• _Exercise brief_:
Give every line of the records exactly, please, from the first up to and including the one containing "monoclinic W2HgMgO8, P2, -, PET-OMat-S".

• _Extracted material_:
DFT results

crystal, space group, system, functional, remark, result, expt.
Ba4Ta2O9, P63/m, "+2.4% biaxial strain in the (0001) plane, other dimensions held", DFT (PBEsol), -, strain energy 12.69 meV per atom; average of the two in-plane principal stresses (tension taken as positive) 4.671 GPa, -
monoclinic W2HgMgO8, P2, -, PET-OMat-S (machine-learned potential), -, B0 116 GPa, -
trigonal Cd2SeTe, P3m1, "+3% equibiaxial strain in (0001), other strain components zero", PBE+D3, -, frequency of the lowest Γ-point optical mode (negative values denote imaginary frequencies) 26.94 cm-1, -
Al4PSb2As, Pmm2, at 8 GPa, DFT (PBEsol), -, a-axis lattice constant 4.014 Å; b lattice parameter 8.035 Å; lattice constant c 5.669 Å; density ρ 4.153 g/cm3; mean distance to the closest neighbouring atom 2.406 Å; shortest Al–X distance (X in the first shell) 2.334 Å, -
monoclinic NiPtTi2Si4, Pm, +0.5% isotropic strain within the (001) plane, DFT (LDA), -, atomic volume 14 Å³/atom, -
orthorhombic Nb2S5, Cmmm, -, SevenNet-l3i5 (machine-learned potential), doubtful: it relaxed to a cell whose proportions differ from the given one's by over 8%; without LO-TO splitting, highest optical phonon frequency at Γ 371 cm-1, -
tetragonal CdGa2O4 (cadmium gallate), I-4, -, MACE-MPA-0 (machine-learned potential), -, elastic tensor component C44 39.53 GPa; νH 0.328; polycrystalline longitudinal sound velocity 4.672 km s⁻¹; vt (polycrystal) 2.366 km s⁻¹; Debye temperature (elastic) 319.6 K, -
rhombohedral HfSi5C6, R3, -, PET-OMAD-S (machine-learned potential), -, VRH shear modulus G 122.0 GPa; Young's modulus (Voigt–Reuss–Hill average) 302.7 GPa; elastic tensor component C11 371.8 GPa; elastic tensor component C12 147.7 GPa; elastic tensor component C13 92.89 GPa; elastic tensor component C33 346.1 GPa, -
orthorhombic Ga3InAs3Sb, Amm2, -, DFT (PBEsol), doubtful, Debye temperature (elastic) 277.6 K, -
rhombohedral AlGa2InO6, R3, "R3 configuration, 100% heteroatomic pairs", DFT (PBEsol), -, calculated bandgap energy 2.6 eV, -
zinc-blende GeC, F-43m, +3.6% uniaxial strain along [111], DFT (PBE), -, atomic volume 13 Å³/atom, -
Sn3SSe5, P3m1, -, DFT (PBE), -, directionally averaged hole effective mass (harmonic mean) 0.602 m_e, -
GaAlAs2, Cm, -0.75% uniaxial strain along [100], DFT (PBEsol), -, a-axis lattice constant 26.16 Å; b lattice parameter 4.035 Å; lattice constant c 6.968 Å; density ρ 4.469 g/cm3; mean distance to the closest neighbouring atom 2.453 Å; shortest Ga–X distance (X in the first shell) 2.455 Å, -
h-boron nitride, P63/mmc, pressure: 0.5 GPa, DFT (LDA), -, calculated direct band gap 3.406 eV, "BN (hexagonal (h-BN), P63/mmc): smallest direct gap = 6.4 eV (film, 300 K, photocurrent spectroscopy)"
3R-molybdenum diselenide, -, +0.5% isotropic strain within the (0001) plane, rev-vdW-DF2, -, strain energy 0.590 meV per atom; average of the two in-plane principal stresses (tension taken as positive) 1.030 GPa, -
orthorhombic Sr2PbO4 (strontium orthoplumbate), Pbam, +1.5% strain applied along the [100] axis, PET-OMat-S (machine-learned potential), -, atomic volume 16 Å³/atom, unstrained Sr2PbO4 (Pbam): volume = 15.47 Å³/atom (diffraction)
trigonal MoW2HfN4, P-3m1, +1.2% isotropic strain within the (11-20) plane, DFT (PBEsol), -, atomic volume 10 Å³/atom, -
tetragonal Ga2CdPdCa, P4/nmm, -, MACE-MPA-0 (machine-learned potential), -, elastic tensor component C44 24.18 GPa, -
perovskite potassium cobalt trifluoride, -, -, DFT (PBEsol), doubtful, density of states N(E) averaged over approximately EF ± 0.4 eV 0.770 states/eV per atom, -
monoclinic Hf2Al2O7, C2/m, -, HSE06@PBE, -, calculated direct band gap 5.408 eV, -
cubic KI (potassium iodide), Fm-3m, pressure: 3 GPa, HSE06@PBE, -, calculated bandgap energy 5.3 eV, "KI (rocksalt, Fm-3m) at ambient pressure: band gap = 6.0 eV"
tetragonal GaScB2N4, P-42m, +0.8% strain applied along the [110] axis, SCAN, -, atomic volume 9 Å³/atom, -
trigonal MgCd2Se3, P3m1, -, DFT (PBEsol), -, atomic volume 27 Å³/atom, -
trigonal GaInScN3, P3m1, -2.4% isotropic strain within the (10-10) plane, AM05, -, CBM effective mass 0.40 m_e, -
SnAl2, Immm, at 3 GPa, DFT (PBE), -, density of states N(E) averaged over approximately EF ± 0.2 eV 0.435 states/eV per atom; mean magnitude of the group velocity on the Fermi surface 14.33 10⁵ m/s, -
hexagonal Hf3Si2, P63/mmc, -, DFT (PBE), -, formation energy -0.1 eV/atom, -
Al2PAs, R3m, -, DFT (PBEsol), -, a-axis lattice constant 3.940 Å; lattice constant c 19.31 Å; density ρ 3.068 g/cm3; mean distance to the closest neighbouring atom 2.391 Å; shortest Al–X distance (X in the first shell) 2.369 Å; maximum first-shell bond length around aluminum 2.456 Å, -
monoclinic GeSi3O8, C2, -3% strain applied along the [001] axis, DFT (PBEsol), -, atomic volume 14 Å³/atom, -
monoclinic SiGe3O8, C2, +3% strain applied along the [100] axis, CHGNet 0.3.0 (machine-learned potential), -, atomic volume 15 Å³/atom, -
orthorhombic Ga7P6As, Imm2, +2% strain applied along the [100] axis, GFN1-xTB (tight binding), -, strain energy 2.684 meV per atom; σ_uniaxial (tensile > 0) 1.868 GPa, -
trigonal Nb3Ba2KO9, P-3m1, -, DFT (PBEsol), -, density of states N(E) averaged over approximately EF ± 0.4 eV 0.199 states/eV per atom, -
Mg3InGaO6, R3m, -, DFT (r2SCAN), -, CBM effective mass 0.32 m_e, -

• _Result of this exercise_:
DFT results

crystal, space group, system, functional, remark, result, expt.
Ba4Ta2O9, P63/m, "+2.4% biaxial strain in the (0001) plane, other dimensions held", DFT (PBEsol), -, strain energy 12.69 meV per atom; average of the two in-plane principal stresses (tension taken as positive) 4.671 GPa, -
monoclinic W2HgMgO8, P2, -, PET-OMat-S (machine-learned potential), -, B0 116 GPa, -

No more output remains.